Postmaster General John E. Potter implied as much when he noted that despite a reduction in employees, “our annual health benefits costs have grown some $2 billion – or 36 percent – since 2002.” Today, about 80 percent of Postal Service costs go toward labor, compared with about 50 percent at private delivery companies.
There are strategies the USPS could use to bring labor costs down. Removing the no-layoff provisions that protect about 89 percent of career employees would be a start.
Another option would be to peg wage increases to inflation. That eventually would bring USPS wages back into alignment with legal requirements that postal wages be comparable to those in the private sector. Currently, there’s a substantial wage premium. New hires receive, on average, a 28 percent increase from their previous jobs.

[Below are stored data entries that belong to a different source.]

Simulation summary

When Cd<sub>3</sub>ZnS<sub>2</sub>Te<sub>2</sub> in #160 is calculated with HSE, the volume is 28.6 Å³/atom.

DFT results

Task: estimate the HSE06 result for monoclinic LaBiO$_{3}$ in P2$_{1}$/c.
Answer: theoretical band gap 2.8 eV

Task: estimate the HLE17 result for monoclinic Rb$_{2}$CaBr$_{4}$ in C2/m (remark: doubtful).
Answer: m$_{h}$* (harmonic average over directions) 3.134 m₀

Q: What does HSE06 give for V$_{Ir}^{0}$ in rhombohedral La$_{8}$Ir$_{3}$PdAu$_{4}$ in R-3m (relative to the pure elements, supercell of 32 atoms) (remark: doubtful: it includes the strain energy of another functional's geometry)?
A: The defect formation energy is 1.7 eV.

Q: What does AM05 give for Vac$_{Zn}^{0}$ in hexagonal V$_{4}$ZnC$_{2}$S in P-6m2 (relative to the pure elements, supercell of 32 atoms) (remark: doubtful: it includes the strain energy of another functional's geometry)?
A: The defect formation energy is 2.4 eV.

Computed values

Calculations on Ga$_{2}$In$_{2}$As$_{3}$P (No. 5) with PET-OMAD-S (machine-learned potential) yield a ΔH$_{mix}$ relative to InGaP$_{2}$ (I-42d) and InGaAs$_{2}$ (I-42d) of 1.578 meV/atom.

First-principles data

An O atom (neighbours In at 2.06 Å (which has 5 O), In at 2.10 Å (5 O), In at 2.12 Å (5 O), Zn at 2.23 Å (5 O)) in underdense amorphous InGaZnO4 of density 5.53 g/cm³ (quenched structure 4, no defects, broadening of 1 eV, energy axis shifted so the ZnO peak matches experiment) was studied in LAK with a full core hole on r²SCAN geometries (remark: not checked against measurements; a learned potential made the glass), where its O K-edge XANES peak height (absolute cross section, peak 1 of 4) equals 1.03 Mb, its absolute height of the 2nd of 4 peaks in the oxygen K-edge absorption spectrum equals 0.79 Mb, its maximum cross-section of the 3rd of 4 peaks in the O K-edge absorption spectrum equals 0.61 Mb and its σ_peak (O K-edge, peak 4 of 4) equals 0.47 Mb. C on N's site next to O on N's site in β-Si3N4 (space group P63/m) (charge 0, on the N site with 3 Si at 1.73 to 1.74 Å and the N site with 3 Si at 1.73 Å, atom: Si with 1 C at 1.71 Å, 2 N at 1.73 Å and 1 O at 1.86 Å, 1.7 Å from the defect) was studied in PBEsol ΔSCF on r²SCAN geometries (remark: such values missed their lab check; the frozen core may make Si's shifts 10 to 20% too large), where its EB(Si 2p) − EB(Si 2p, perfect crystal) equals -0.27 eV. Within ωB97M-V//r²SCAN+rVV10, Si(OEt)4 adsorbed on α-cristobalite SiO2(101) with 4.9 Si-CH3 per nm² (not dissociated, surface concentration 0.61E14 cm-2) (remark: not checked against measurements) is found to have a binding energy to the surface (negative if bound) of -0.70 eV. The reaction [C5H4N]* + Hf(NMe2)4 → NMe2* + [C5H4N]Hf(NMe2)3* (Hf(NMe2)4 = tetrakis(dimethylamido)hafnium) at a full inhibitor layer of pyridine (bound by pyridine → C5H4N* + ½ H2; 4.7 per nm²), less one molecule per cell, on pristine Cu(111) (at a gas pressure of 10 Pa, in a 1.48 nm² simulation cell) was studied in transition-state theory on r²SCAN+rVV10 (remark: not checked against measurements; from a constrained structure, not a true saddle; with estimated vibrations), where its log10 of the prefactor of the reaction from the adsorbed state in s⁻¹ at 250 °C equals 9.9 and its log10 of the rate constant from the adsorbed state in s⁻¹ at 250 °C equals -12.0. Within harmonic transition-state theory on r²SCAN+rVV10//rev-vdW-DF2, CH3OH(ads) → CH3O(ads) + H(ads) on Si-terminated C54-phase TiSi2(111) (remark: the same calculation in rev-vdW-DF2 missed its lab check on barriers) is found to have a 200 °C forward rate constant, log10(k/s⁻¹) of 9.0, a 300 °C forward rate constant, log10(k/s⁻¹) of 9.7, a 400 °C forward rate constant, log10(k/s⁻¹) of 10.2, a log₁₀(k_−1/s⁻¹), reverse step, per site with θ = 1 for each reacting adsorbate, T = 300 °C of 1.7 and a log10 of the reaction probability per gas-surface collision at 300 °C of -2.3. Within r²SCAN-D4/SMD//B3LYP-D4, aqueous hydrolysis of the silicon–nitrogen bond by H2O in silicon nitride modeled as the Si(NH2)2F-NHSiH3 cluster (model with 2 extra explicit waters, reacting associatively in pure water) (remark: this method missed its lab check) is found to have a ΔG of the reactant complex vs. separated reactants (25 °C) of 10.3 kJ mol⁻¹, a free energy of the Si–O bond-forming transition state TS1 relative to the isolated reactants at 25 °C of 34.8 kJ mol⁻¹, a relative free energy ΔG of the adduct IM1 at 25 °C (separated reactants taken as zero) of 31.6 kJ mol⁻¹, a ΔG‡ of TS2 (3 H transfers) measured from the separated reactants at 25 °C of 42.5 kJ mol⁻¹, a G_rel of intermediate 2 (adduct, 25 °C, reference: reactants at infinite separation) of -35.6 kJ mol⁻¹ and a Gibbs free energy of the third intermediate (adduct) relative to the separated reactants at 25 °C of 16.6 kJ mol⁻¹. The reaction H(g) → H(surface) on H-terminated Si(110) (one H per top Si atom) with 4.8 H per nm² additionally adsorbed (lateral cell area of 1.25 nm²) was studied in RPBE//r²SCAN+rVV10 (remark: r2SCAN+rVV10 missed its lab check on metals; a rebuilt layer, which a real surface needn't reach), where its average ΔE of reaction over the coverage range from zero to the present coverage equals -2.16 eV. Within DFT-HSE06, an O atom (bonded to 2 Si at 1.56 to 1.68 Å with an angle of 140°; 1.6 Å from the defect's centre; 2.9 Å into the amorphous SiO2 from the interface) at a Si dangling bond (backed by three O) (charge +1; 3.3 Å into the amorphous SiO2 from the interface) in a stack of SiO2 on Si(001) (model 3) (remark: one small model of the interface) is found to have an IAO atomic charge of oxygen in the electronic ground state of -0.88 e. Within r²SCAN + T-matrix and Boltzmann transport, a W substitutional on Hf (W_{Hf}) in monoclinic hafnium oxide (1E20 defects/cm3, charge +2 each, free-carrier scattering off, lattice constants a < b < c) (remark: this method missed its lab check on dopants that give free carriers; the defect's scattering is probably a little low; the change in the bonds probably reaches beyond the atoms calculated; the host's anharmonic force constants fit less well than usual) is found to have an a-axis phonon thermal conductivity at 300 K of 12.2 W/mK, a κL along b at 300 K of 13.5 W/mK and a κph (⊥ ab, T = 300 K) of 10.4 W/mK. Mn substituting for Al at the Σ3 (112)[1-10] symmetric tilt grain boundary in CsCl-type RuAl (2.29 solute atoms per nm²) was studied in PBEsol + Landauer transport (remark: the same calculation in r2SCAN missed its lab check on pure metals' clean boundaries; what a magnetic solute adds depends strongly on the functional; the functionals differ on the solute's moment; may not be converged), where its increase in resistance-area product over the clean boundary equals 0.29 fΩ m², its specific resistance (resistance × area) equals 0.912 fΩ m², its average reflection probability R equals 55.5 % and its area-normalised Landauer conductance, G/A equals 0.6087 ×10¹⁵ S/m². The reaction Si-O + H2O → Si-OH + H-O of one molecule with one Si-O bond in OSG (SiCOH) with one methyl group per three Si atoms (modeled as Si30C10O55H30) (one 1.63 Å bond chosen for a low-energy final state, first coordination shell 3 O + 1 C around the attacked Si and 2 Si around the leaving O, whose bond angle is 151°) was studied in r²SCAN+rVV10 (remark: this method missed its lab check on reaction energies; the glass is a bond-switching model), where its energy change on reaction, starting from the free gas and the gas-free glass (negative when favoured) equals -0.76 eV. Within PBEsol ΔSCF on r²SCAN+rVV10 geometries, an F atom (bonded to C; one of 4 alike) of intact adsorbed hexafluorobutadiene on clean TiN(100) slab (surface coverage 0.86 nm⁻²) (remark: its lab check passed, but had no case like this; partly dissociated, with a bond stretched by over 18%; at best metastable, as a reacted form is lower) is found to have an EB(F 1s) (EF = 0, calibrated to one experimental line) of 686.79 eV. An O atom (bonded to 1 Ga and 3 Zn at 1.83 to 2.11 Å) in amorphous indium gallium zinc oxide with an atomic ratio of In:Ga:Zn = 3:1:2 (no defects, quench #7) was studied in DFT-r2SCAN (remark: such values missed their lab check; a learned potential made the glass), where its ¹⁷O C_Q equals 1.81 MHz and its asymmetry parameter η of the electric field gradient tensor equals 0.84. An O atom (bonded to O, and to Al and Ni of the surface; one of 2 alike) of intact adsorbed O3 on clean NiAl(110) slab (surface coverage 1.08 nm⁻²) was studied in r²SCAN ΔSCF on r²SCAN+rVV10 geometries (remark: its lab check passed, but had no case like this; at best metastable, as a reacted form is lower), where its EB(O 1s) (EF = 0, calibrated to one experimental line) equals 531.45 eV. Within PBE0-D3(BJ)//ωB97X-D3(BJ), the gas-phase reaction e + SiF2(OH) → OH⁺ + SiF2 + 2e (remark: not checked against measurements) is found to have a thermochemical onset at 0 K of 16.41 eV. Within transition-state theory on r²SCAN+rVV10, a lone Cu adatom on a single pseudomorphic Cu layer supported on Ta(110) (remark: not checked against measurements; the search for paths was incomplete; the adatom is metastable, as it's lower once it enters or rearranges the surface; a saddle lies slightly off the traced path; the adatom is partly embedded, or the surface buckles under it; the added element's arrangement is assumed; the prefactor is assumed, and may be tenfold off; only a scale, as the barrier is under 3 kT) is found to have a hopping rate per path in the easiest direction at 250 °C of 1.1e+12 s⁻¹ and a hopping rate per path in the easiest direction at 400 °C of 2.3e+12 s⁻¹. Within DFT-r2SCAN, a S antisite on the Zn site (S_{Zn}) in sphalerite (zinc sulfide) (charge -1, C1 symmetry, atom: the defect's S, with 1 S as neighbours) (remark: may depend on the cell's size and k-points) is found to have a single-atom spring constant k_max along the stiffest direction with all other atoms clamped of 12.4 eV/Å², an on-site force constant along the intermediate principal axis (all other atoms fixed) of 3.66 eV/Å² and a self-force constant along the softest principal axis with the rest of the lattice frozen of 1.03 eV/Å². Within DFT (LDA), polar Pca2₁ orthorhombic Hf0.5Zr0.5O2 ((011) film, in-plane biaxial strain -3%, a single quasi-random Hf16Zr16O64 configuration) (remark: not checked against measurements) is found to have an average low-frequency dielectric constant at constant strain of 22.3, an ε⊥ (static, normal to the film plane, fixed strain) of 23.7, an ε∞ (mean) of 5.35, an εaa(0) at fixed strain, a being the long axis of 18.6, a strain-clamped static dielectric constant εbb of 24.4 and a static dielectric tensor component ε33 at fixed strain, with 3 along the polar axis c of 24.0. Within r²SCAN with semicore states, an O atom (bonded to 3 In and 1 Ga at 2.11 to 2.22 Å) in a-InGaO (In:Ga = 2:1) (no defects, quench #2) (remark: such values missed their lab check; a learned potential made the glass) is found to have a ¹⁷O C_Q of -1.96 MHz. Within DFT-PBEsol, Rh self-diffusion along the Σ5 (001) twist grain boundary in fcc Rh (remark: the same calculation in r2SCAN missed its lab check) is found to have an energy of formation of a Rh vacancy of 1.42 eV. Within B2GP-PLYP-D3(BJ)//ωB97X-D3(BJ), the dissociative attachment process e + NHCl2 → Cl⁻ + NHCl in the gas phase (remark: not checked against measurements) is found to have a thermochemical onset at 0 K of -1.61 eV. Within ωB97X-D3(BJ), gaseous AsH2Cl (name: chloroarsine) is found to have an As partial atomic charge (Hirshfeld) of 0.19 e, a Hirshfeld atomic charge of each H of -0.01 e and a Cl partial atomic charge (Hirshfeld) of -0.17 e. SiH4 adsorbed on Mo(110) precovered with 1.7 (CH3)3CN per nm² (1.75 nm² cell) was studied in r²SCAN+rVV10//rev-vdW-DF2 (remark: the same calculation in rev-vdW-DF2 missed its lab check on clean surfaces; an adsorbed state may be short-lived; it may split as it lands), where its ΔE_ads (negative for stable adsorption) equals -2.92 eV. Within unimolecular rate theory on PBE0-D3(BJ), gaseous Al(dmap)I2 (10 Pa in 100 Pa of N2, dmap: 1-dimethylamino-2-propoxide) (remark: the same calculation in ωB97M-V missed its lab check on main-group rates) is found to have a log10(total rate constant/s⁻¹) for single-step unimolecular thermal decomposition at 100 °C of -22.2, a log10(total rate constant/s⁻¹) for single-step unimolecular thermal decomposition at 200 °C of -14.1, a log10(total rate constant/s⁻¹) for single-step unimolecular thermal decomposition at 300 °C of -8.4, a log10(total rate constant/s⁻¹) for single-step unimolecular thermal decomposition at 400 °C of -4.2 and a temperature for a total one-step unimolecular decomposition rate of 0.01 s⁻¹ of 470 °C.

zinc blende AlAs in F-43m, no. 216, interstitial H, q = +1
functional: r²SCAN
Q_As (Bader, single atom at r = 1.5 Å from the defect centre): -1.06 e
Q_Al (Bader, single atom at r = 1.8 Å from the defect centre): 1.97 e
mean Bader charge on 3 Al atoms at 3.2 Å from the defect centre: 1.99 e
mean Bader charge on 3 As atoms at 3.2 Å from the defect centre: -1.98 e
mean Bader charge on 6 As atoms at 4.2 Å from the defect centre: -1.99 e
Q_Al (Bader, single atom at r = 4.2 Å from the defect centre): 2.00 e

α-cristobalite SiO2(101) with 4.9 single silanols per nm², reaction O-H* + Si2H6 → O-SiH2(SiH3)* + H2 (first ligand exchange), 1.63 nm² cell
functional: r2SCAN+rVV10
ZPE contribution to Ea (from the adsorbed state): -0.09 eV
ZPE contribution to the barrier height measured from the separated reactants: -0.06 eV
zero-point energy correction to the adsorption energy before reaction: 0.03 eV
reaction zero-point energy change ΔZPE (infinitely separated reactants to infinitely separated products): -0.15 eV

CH3CHO adsorbed on the (100) facet of RuAl with Al as the terminating layer
functional: detailed balance with unit sticking on optB88-vdW//rev-vdW-DF2
remark: the same calculation in rev-vdW-DF2 missed its lab check on binding energies
log10 of the thermal desorption rate constant k_des in s⁻¹ at 200 °C: -1.1
log10 of the thermal desorption rate constant k_des in s⁻¹ at 300 °C: 2.1
log10 of the thermal desorption rate constant k_des in s⁻¹ at 400 °C: 4.3

α-Al2O3, interstitial H neighboring interstitial H, charge -1, spin 1/2, about C1 symmetry, nucleus: Al with 6 O at 1.87 to 2.00 Å and 1 H at 1.91 Å, 1.91 Å from the atom with the most spin
functional: HSE06
remark: this charge is never the stable one; the isotropic part lacks core polarization
aluminum-27 A-tensor principal value closest to zero: -21.7 MHz
intermediate-magnitude principal component of A(²⁷Al): -31.4 MHz
²⁷Al principal hyperfine constant Aii (largest in magnitude): -31.4 MHz

the C54 TiSi2(001) / 4 atomic planes of W2N (fcc metal with ordered N in half of its octahedral holes)(001) / C54 TiSi2(001) junction, listed from the bottom up, matched at 7:8:7 surface cells, strained by up to 2.5%, each crystal's close-packed rows turned from the last one's by 14° then 14°, with a the shortest axis and c the longest
functional: r²SCAN
remark: an idealized interface; a layer is distorted or partly rebuilt
layer spacing where the lower TiSi2 slab meets W2N: 2.25 Å
closest Si-N approach between the lower TiSi2 and the W2N: 2.99 Å
closest Si-W approach between the lower TiSi2 and the W2N: 2.43 Å
closest Ti-N approach between the lower TiSi2 and the W2N: 2.22 Å
closest Ti-W approach between the lower TiSi2 and the W2N: 2.61 Å

wurtzite AlN with 4.17% B on the cation sublattice, (0001) film under -2% biaxial strain, one quasirandom Al46B2N48 supercell, lowest of the unconstrained polarization-reversal paths found, 48 f.u. reversed
functional: r2SCAN+rVV10
transition-state volume per cation: 20.11 Å3
axial ratio c/a of the saddle-point configuration: 1.685
calculated Eg (at the transition state): 4.74 eV

intermediate for Si-O bond breaking in wet etching of SiO2 by aqueous OH⁻ (cluster model Si(OSiH3)(OH)F-OSiH3), 3 further explicit waters, etchant at 1 mol/L, associative path; at this point: adduct
functional: ωB97M-V/SMD//B3LYP-D4
Si-O Wiberg bond order (bond to the leaving group): 0.65
IAO atomic charge at the Si centre: 1.90 e
charge of the departing O atom in the intrinsic atomic orbital basis: -1.01 e

N–Co pair (neutral atoms, isolated), for the lowest state found, signed by the polarity of the cobalt end
functional: scalar-relativistic r2SCAN
dipole moment at a separation of 0.9 Å: -1.47 D
dipole moment at a separation of 1 Å: -0.78 D
dipole moment at a separation of 1.1 Å: 0.04 D
dipole moment at a separation of 1.2 Å: 0.89 D
dipole moment at a separation of 1.3 Å: 1.69 D
dipole moment at a separation of 1.4 Å: 2.78 D

fragmentation of a free CoO molecule into atomic cobalt and the O⁻ anion upon electron capture
functional: CCSD(T)//ωB97X-D3(BJ)
remark: not checked against measurements; some of this molecule's thresholds have a large triples correction
thermochemical threshold at 0 K: 3.10 eV

Cu in Fm-3m, solute Ag on the (111) surface, unreconstructed, with the A step (close-packed, with a square microfacet), on the vicinal (557) surface with terraces 12.4 Å wide, one Ag per 7.6 Å of step, with Ag attached to the step as an adatom
functional: GGA-PBEsol
height relative to the unrelaxed step edge: 0.05 Å
lateral offset from the unrelaxed step edge toward the lower terrace: 2.20 Å
minimum Ag-Cu distance: 2.57 Å

reaction In(OAc)3(g) + e⁻ → In(OAc)2⁺(g) + OAc(g) + 2e⁻
functional: B2GP-PLYP-D3(BJ)//ωB97X-D3(BJ)
remark: not checked against measurements
thermochemical threshold at 0 K: 11.05 eV

H-precovered GaN(0001), reaction site excepted, reaction NH3(g) + CH3* → NH2* + CH4(g) (exchange with a surface group; the molecule's H atom bonds to the surface group's C atom, and the rest of the molecule stays on the surface) at a surface Ga atom, H-covered to 0.75 monolayer, next to an H-covered Ga, 1.05 nm² periodic surface cell
functional: r2SCAN+rVV10
remark: not checked against measurements
activation barrier relative to the adsorbed state: 1.50 eV
ETS − E(separated reactants): -0.47 eV
reverse barrier from the adsorbed products: 0.22 eV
Simulation summary

- ZnAl₂O₄ spinel, Sn-on-Zn substitution (SnZn), sublattice concentration 1/8: DD-RSH-CAM calculated HOMO-LUMO energy gap ΔEHL 4.124 eV
- ordered AlAs₀.₆Sb₀.₄ in Cm, no. 8, Sn-on-Sb substitution (SnSb), sublattice concentration 1/6: DFT (PBEsol) (remark: doubtful: the moment doesn't fit the electron count, so bands are partly filled on this k-mesh) calculated HOMO-LUMO energy gap ΔEHL 0.000 eV
- NaBa₃RuO₆ in R3̄c, no. 167, Co-on-Ru substitution (CoRu), sublattice concentration 1/4: r2SCAN meta-GGA (remark: not the ground state) calculated HOMO-LUMO energy gap ΔEHL 0.290 eV
- α-LaB₃O₆, H-on-O substitution (HO) (site 1 of 3), sublattice concentration 1/36: Hartree-Fock calculated HOMO-LUMO energy gap ΔEHL 10.59 eV
- ZrSn₂S₃Se₃ in P3m1, no. 156, P-on-S substitution (PS) (site 3 of 3), sublattice concentration 1/12: rVV10 (remark: doubtful: the cell isn't fully relaxed) calculated HOMO-LUMO energy gap ΔEHL 0.000 eV
- ordered InAs₀.₅Sb₀.₅ in I4̄2d, no. 122, S-on-As substitution (SAs), sublattice concentration 1/8: HSE06 hybrid DFT calculated HOMO-LUMO energy gap ΔEHL 0.000 eV
- Ga₃AlNAs₃ in Pm, no. 6: r2SCAN meta-GGA calculated HOMO-LUMO energy gap ΔEHL 0.000 eV
- cubic RbNiF₃ in Pm3̄m, no. 221, Fe-on-Ni substitution (FeNi), sublattice concentration 1/6: SOGGA11-X calculated HOMO-LUMO energy gap ΔEHL 4.973 eV, net magnetic moment of the simulation cell (spin only) 2 Bohr magnetons, maximum spin magnetic moment on a single atom 3.727 Bohr magnetons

Within PBEsol + Landauer transport, P at the (11-22)[1-100] symmetric tilt boundary in hexagonal close-packed Ru (substitutional solute on the Ru site, 1.06 atoms nm⁻²) (remark: the same calculation in r2SCAN missed its lab check on pure metals' clean boundaries; may not be converged) is found to have a solute-induced increase in specific grain boundary resistance of 0.087 fΩ m², a RA product of 0.481 fΩ m², an average reflection probability R of 44.6 % and a Landauer conductance per unit area of 0.9272 ×10¹⁵ S/m². Within PBEsol + Landauer transport, zinc on the Ni sublattice at the Σ3 (112)[1-10] symmetric tilt grain boundary in NiAl with the CsCl structure (solute coverage 2.49 atoms/nm²) (remark: the same calculation in r2SCAN missed its lab check on pure metals' clean boundaries; may not be converged) is found to have a solute-induced increase in specific grain boundary resistance of 0.030 fΩ m², a RA product of 0.311 fΩ m², an average reflection probability R of 24.6 % and a Landauer conductance per unit area of 0.7912 ×10¹⁵ S/m².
At the HSE level, the (001) AuLaPd2 surface (space group Pmma) (6.8-Å-thick slab) shows a density of states within about 0.2 eV of the Fermi level of 0.448 states/eV per atom.
At the DFT-LDA level, a neutral missing Te atom (VTe) (site 1 of 3) in ordered GeSe0.25Te0.75 (space group Cm) (32 atoms per supercell, pure elements as reference) (remark: doubtful: it includes the strain energy of another functional's geometry) shows a formation energy of 2.33 eV.
At the HSE level, N4YZr3 (space group Cmmm) shows a density of states within about 0.4 eV of the Fermi level of 0.237 states/eV per atom.
According to DFT-LDA, substitutional Sn on the C site (SnC) (site 1 of 3) in C3Ge7Si4 (space group Cm) (site fraction 1/9) has a density of states within about 0.4 eV of the Fermi level of 0.067 states/eV per atom.
At the MACE-MPA-0 (machine-learned potential) level, Cu2ZnHg3B2Se8 (space group C2) shows a transverse speed of sound in a polycrystal of 1.762 km/s and an elastic Debye temperature of 208.3 K.
According to r²SCAN, the (001) BRh2 surface (space group Pnnm) (9.4-Å-thick slab) has a density of states within about 0.2 eV of the Fermi level of 0.987 states/eV per atom.
At the r²SCAN level, a neutral missing N atom (VN) in Ge3NTi5 (space group P63/mcm) (36 atoms/cell) shows a density of states within about 0.4 eV of the Fermi level of 0.586 states/eV per atom.
At the vdW-DF-C09 level, IrO4W (space group I41md) (remark: doubtful: it includes the strain energy of another functional's geometry) shows an energy of mixing from IrO2 and WO2 in the P42/mnm structure of 25.20 meV/atom.
According to GGA-PBEsol, a neutral missing Sc atom (VSc) in AuO3Sc (space group Cmmm) (30 atoms per supercell, pure elements as reference) has a formation energy of 12.18 eV.
According to GGA-PBEsol, the (100) F6SrTe surface (space group C2/m) (4.5-Å-thick slab) has a surface energy of 0.30 J/m².
At the r2SCAN+SOC level, a 2D form of ordered BiSbSe0.5S0.5Te2 (remark: doubtful: it includes the strain energy of another functional's geometry) shows a formation energy of -0.19 eV per atom.
At the HSE12s level, Au2Bi3 (space group P63/mmc) shows a density of states within about 0.4 eV of the Fermi level of 0.338 states/eV per atom.
At the HISS level, substitutional Pb on the Au site (PbAu) (site 2 of 3) in Au3O6Sc (space group P-1) (doped with 4.76% lead) shows a calculated gap between filled and empty levels of 1.584 eV, a net spin moment of the cell of 1 μB and a largest spin moment on one atom of 0.160 μB.
According to r2SCAN-L, a neutral missing Al atom (VAl) (next to 8 Al, 1 Mo and 3 Ta) in Al8CuMoTa (space group Cm) (33 atoms/cell) has a density of states within about 0.4 eV of the Fermi level of 0.322 states/eV per atom.
According to r2SCAN+rVV10, substitutional Mg on the Ag site (MgAg) in AgCo2Cu2 (space group R-3m) (site fraction 1/7) has a density of states within about 0.4 eV of the Fermi level of 0.544 states/eV per atom, a spin polarisation near the Fermi level of -50.42 % and a largest spin moment on one atom of 1.953 μB.
According to SOGGA11, S2Se3TeZr3 (space group P1) (remark: doubtful: it includes the strain energy of another functional's geometry) has a formation energy of -1.38 eV per atom.
According to r²SCAN, substitutional Re on the Mn site (ReMn) in AgAl2Mn (space group P4/mmm) (site fraction 1/8) has a lattice constant a of 2.818 Å, a lattice constant c of 7.543 Å, a mean distance from the doped site to its 12 nearest neighbours of 2.706 Å and a change in volume per atom of 0.150 %.
According to PBEsol+DMFT, substitutional Se on the Te site (SeTe) (next to 3 Cr and 1 Mn) in Cr3Mn3Te8 (space group R-3m) (site fraction 1/16) has a largest lasting moment of a d shell in the paramagnet of 4.215 μB and a largest instantaneous moment of a d shell of 4.277 μB.
According to r²SCAN, a neutral missing Zn atom (VZn) (site 2 of 2) in GaRh4TiZn2 (space group P4/mmm) (32 atoms per supercell, pure elements as reference) has a formation energy of 2.70 eV.
At the HSE level, the (110) CsSe3V surface (space group C2221) (6.5-Å-thick slab) (remark: doubtful: it includes the strain energy of another functional's geometry) shows a surface energy of 0.10 J/m².
At the DFT-LDA level, the neutral C interstitial (C_i) in Cu2Mg4Y (space group R-3m) (28 atoms per supercell, pure elements as reference) (remark: doubtful: it includes the strain energy of another functional's geometry) shows a formation energy of 1.16 eV.
At the HSE12s level, substitutional As on the S site (AsS) in potassium hydrosulfide (space group Cmcm) (site fraction 1/8) shows a calculated widest gap near the Fermi level of 1.678 eV, a calculated gap between filled and empty levels of 1.310 eV, a net spin moment of the cell of 1 μB and a largest spin moment on one atom of 0.389 μB.
According to PET-OMat-S (machine-learned potential), BaNi3 (space group R-3m) has a volume of 19.7 Å³ per atom.
According to r²SCAN, Sn substituting for Zr (17-fold site) in Zr5Ga3O (space group P63/mcm) (1 in 20) has a lattice constant a of 8.080 Å, a lattice constant c of 5.733 Å, a mean distance from the doped site to its 2 nearest neighbours of 2.773 Å and a change in volume per atom of 0.646 %.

To be sure, Mr. Potter deserves credit for efforts to bring costs under control. He has shrunk the work force through voluntary retirements. He’s also overseeing a redesign of the postal distribution network, which will save money by consolidating some processing centers into fewer, larger facilities.
But this modest streamlining effort won’t be enough to stop stamp prices from substantially outstripping inflation in the coming years. Until the Postal Service can bring its labor costs under control, we can expect rates to keep going up. And if prices get too high, customers will stop using the Postal Service.
That would be a disaster. What would we do with our forever stamps if the Postal Service went out of business?